A leading brewer had reconfigured its factory space to protect the workforce through social distancing. With the main customer sector — pubs and restaurants — out of business, production was refocused on the domestic market, supplying cans and bottles to supermarkets rather than kegs to pubs. In this way, production operations could continue, simultaneously protecting the workforce and future business revenues.
Industries identified as critical have no option but to continue operations as best they can. The finance directors of an organisation providing essential technical support and services to the energy industry described the lengths they have gone to “keep the lights on,” switching 90% of the workforce to home working and retaining a skeleton staff on-site to maintain operations.
But keeping the factory open is challenging. A supplier of components to the transport industry highlighted the complex nature of maintaining operations, from both supply chain and human resource perspectives. Securing PPE for workers and finding alternate suppliers for components from inoperable factories were major problems, while keeping their factory running required a complete rework of shift patterns to schedule work around deep cleaning and ensure separation between worker groups.
Unsurprisingly, the technology sector has transitioned smoothly into distance working. Facebook employees have been told they can work from home for the remainder of 2020, and Twitter has publicly stated that employees can telecommute permanently. Yet remote working, which has become a daily reality for many, brings its problems. Despite the initial challenges of getting the right equipment to the right people, the technical aspects of lockdown — equipment and connectivity — are, in the most part, relatively simple to overcome. The psychological aspects of being alone, or — for those juggling work and child care — not alone enough, are more difficult to manage. 'Zoom fatigue', the exhaustion of never-ending conference calls, has been a stress factor for many. We are yet to see the physical impact of this sudden switch to remote working. Workplace health and safety guidelines go out of the window when sharing the kitchen table with partners, children and volatile sourdough starters.

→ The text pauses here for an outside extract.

Calculated properties

When K$_{2}$PuCl$_{5}$ in Pnma is calculated with r2SCAN+rVV10, the energy offset ΔE to the next same-spin valence band is 0.00 eV and the energy distance to the opposite-spin VBM is 2.06 eV.
We ran r2SCAN+rVV10 on TcH$_{2}$Br$_{6}$ in C2/c and found that its energy offset ΔE to the next same-spin valence band is 0.00 eV.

Whatever the current working situation, leaders must maintain effective channels of communication with employees. Importantly, they must trust in them to make the right decisions. This has proved challenging in the past — CGMA research into managing the open workforcei found that almost two-thirds of organisations found it difficult to strike the right balance between control and empowerment when employees are dispersed. But in times of crisis, there is no space, and little tolerance for micromanagement.
Trust is a two-way relationship. As identified in our recent report ‘Leadership in hard times’, leaders must be trusted if they are to be effective. Openness, empathy and honesty are key to building this trust.